In August, European Commission’s economic confidence dropped for a sixth consecutive month, providing further evidence that growth is weakening in the euro area. Economic confidence fell from a downwardly revised 103 to 98.3, while the consensus was looking for a more moderate decline (to 100.2). Sector details show that weakness was broad-based as sentiment deteriorated in the industrial (-2.9 from 0.9), services (3.7 from 7.9) and retail (-8.7 from -3.6) sector, while confidence improved slightly in the construction sector (-23.3 from -24.3), albeit from low levels. As was already indicated by the first estimate, consumer confidence weakened sharply in August, falling from -11.2 to -16.5. National data show that confidence deteriorated the most Belgium (99.6 from 105.9), Germany (107.0 from 112.7), Portugal (78.7 from 83.7), Austria (98.9 from 103.0) and the Netherlands (93.7 from 96.7), while
sentiment improved in Greece (73.7 from 70.9) and weakened only marginally in Spain (92.7 from 93.0) and Italy (94.1 from 94.8). National details show that the deterioration in sentiment was mainly due to weakness in core EMU countries, while there are signs of stabilization in the non-core countries as Greece, Spain and Italy (except for Portugal).

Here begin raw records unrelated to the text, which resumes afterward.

At the r2SCAN+rVV10 level, cubic ZnSe(100) covered by hexagonal NiSb(101̄1) (remark: this method failed a lab check: work of separation) shows a work per unit area to separate the interface into two free surfaces of 1.02 J/m².
At the r2SCAN+rVV10 level, tetragonal ZnGeAs₂(101) covered by ilmenite-type CaSnO₃(011̄2) shows a work per unit area to separate the interface into two free surfaces of 0.731 J/m², a d_min (film–substrate) of 1.97 Å and an interface dipole (ID) of -0.999 eV.
According to r2SCAN+rVV10, trigonal BaMg₂Bi₂(0001) covered by cubic SrSe(100) has a work per unit area to separate the interface into two free surfaces of 0.710 J/m², a d_min (film–substrate) of 2.70 Å and an interface dipole (ID) of -0.876 eV.
At the r2SCAN+rVV10 level, monoclinic HfS₃(001) covered by cubic SrF₂(111) shows a work per unit area to separate the interface into two free surfaces of 0.300 J/m², a d_min (film–substrate) of 3.14 Å and an interface dipole (ID) of 0.134 eV.
According to r2SCAN+rVV10, cubic GaAs(110) covered by body-centered tetragonal In(110) (remark: this method failed a lab check: work of separation) has a work per unit area to separate the interface into two free surfaces of 0.911 J/m².
According to r2SCAN+rVV10, trigonal Cs₂PtC₂(101̄0) covered by cubic SrO(100) has a work per unit area to separate the interface into two free surfaces of 0.234 J/m², a d_min (film–substrate) of 3.24 Å and an interface dipole (ID) of 0.668 eV.
At the r2SCAN+rVV10 level, orthorhombic BaZnOS(010) covered by tetragonal BaWO₄(001) shows a work per unit area to separate the interface into two free surfaces of 0.560 J/m², a d_min (film–substrate) of 2.81 Å and an interface dipole (ID) of -0.296 eV.
According to r2SCAN+rVV10, P4/nmm BiOCl(001) on Pm-3m SrTiO3(100) has a work per unit area to separate the interface into two free surfaces of 0.570 J/m², a d_min (film–substrate) of 2.70 Å and an interface dipole (ID) of -0.814 eV.
At the r2SCAN+rVV10 level, cubic GaN(110) covered by cubic Na₂S(110) shows a work per unit area to separate the interface into two free surfaces of 1.40 J/m², a d_min (film–substrate) of 2.30 Å and an interface dipole (ID) of -1.84 eV.
According to r2SCAN+rVV10, cubic CdTe(110) covered by cubic BaTe(100) has a work per unit area to separate the interface into two free surfaces of 0.291 J/m², a d_min (film–substrate) of 2.95 Å and an interface dipole (ID) of -1.09 eV.
According to r2SCAN+rVV10, antifluorite Na₂Te(111) covered by hexagonal WN(0001) (remark: this method failed a lab check: work of separation) has a work per unit area to separate the interface into two free surfaces of 0.957 J/m².
According to r2SCAN+rVV10, cubic CuI(100) covered by L12 NbIr₃(100) (remark: this method failed a lab check: work of separation) has a work per unit area to separate the interface into two free surfaces of 1.99 J/m².
At the r2SCAN+rVV10 level, rhombohedral CsGeI₃(112̄0) covered by cubic ScPt₃(100) (remark: this method failed a lab check: work of separation) shows a work per unit area to separate the interface into two free surfaces of 1.32 J/m².
At the r2SCAN+rVV10 level, bilayer PdTe2 (remark: this method failed a lab check: work of separation) shows an energy per unit area required to separate the layers of 0.571 J/m².
According to r2SCAN+rVV10, cubic LaAlO₃(110) covered by orthorhombic MoO₃(100) has a work per unit area to separate the interface into two free surfaces of 0.405 J/m², a d_min (film–substrate) of 2.68 Å and an interface dipole (ID) of 0.403 eV.
At the r2SCAN+rVV10 level, cubic SrTiO₃(100) covered by cubic BaZrO₃(100) shows a work per unit area to separate the interface into two free surfaces of 1.73 J/m², a d_min (film–substrate) of 1.93 Å and an interface dipole (ID) of -0.979 eV.
According to r2SCAN+rVV10, rhombohedral NdAlO₃(101̄4) covered by fluorite CaF₂(110) has a work per unit area to separate the interface into two free surfaces of 1.05 J/m², a d_min (film–substrate) of 2.25 Å and an interface dipole (ID) of -1.95 eV.
At the r2SCAN+rVV10 level, ferroelectric orthorhombic HfO₂(100) covered by orthorhombic NiSi(001) (remark: this method failed a lab check: work of separation) shows a work per unit area to separate the interface into two free surfaces of 1.62 J/m².
According to r2SCAN+rVV10, tetragonal Bi₂OS₂(001) covered by TiO₂(112) [I4₁/amd] has a work per unit area to separate the interface into two free surfaces of 0.515 J/m², a d_min (film–substrate) of 2.40 Å and an interface dipole (ID) of 1.06 eV.
According to r2SCAN+rVV10, β-Ba₂TiO₄(001) covered by cubic CaS(100) has a work per unit area to separate the interface into two free surfaces of 0.626 J/m², a d_min (film–substrate) of 2.34 Å and an interface dipole (ID) of 1.43 eV.
At the r2SCAN+rVV10 level, P63mc CdBr2(0001) [4H polytype] on F-43m CdS(111)B, fit 2 shows a work per unit area to separate the interface into two free surfaces of 0.309 J/m², a d_min (film–substrate) of 3.16 Å and an interface dipole (ID) of -0.539 eV.
At the r2SCAN+rVV10 level, orthorhombic MoO₃(100) covered by hexagonal C(0001) (remark: this method failed a lab check: work of separation) shows a work per unit area to separate the interface into two free surfaces of 0.327 J/m².
According to r2SCAN+rVV10, Pm-3m FeCo(110) on Pnma BaH2(100) (remark: this method failed a lab check: work of separation) has a work per unit area to separate the interface into two free surfaces of 1.82 J/m².
According to r2SCAN+rVV10, β-YSF(0001) covered by trigonal ThCu₂P₂(0001) has a work per unit area to separate the interface into two free surfaces of 0.605 J/m², a d_min (film–substrate) of 2.12 Å and an interface dipole (ID) of -0.306 eV.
Zr6AuAl (space group P4/mmm) / r²SCAN / plasma frequency 3.27 eV / root mean square (RMS) electron velocity on the Fermi surface 3.30 ×10⁵ m/s / figure of merit ρ0λ 16.4 ×10⁻¹⁶ Ω m² / lowest plasma frequency ωp 2.91 eV / largest intraband plasma frequency 3.44 eV / product of resistivity and electron mean free path along the most favourable axis 14.9 ×10⁻¹⁶ Ω m²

In Belgium, inflationary pressures eased somewhat in August, after reaching its highest level in almost three years in July. On a monthly basis, CPI inflation dropped by 0.08% M/M to an annual level of 3.60% Y/Y (from 3.75% Y/Y). The details show that prices of food and beverages (-0.39% M/M), housing, water & electricity (-0.12% M/M) and leisure & culture (-0.12% M/M) dropped in August, while prices of clothing & shoes and hotels & restaurants rose in the same month. After already a downward surprise in Spanish and German CPI inflation, this outcome raises expectations that also today’s euro zone CPI inflation reading might surprise on the downside of expectations.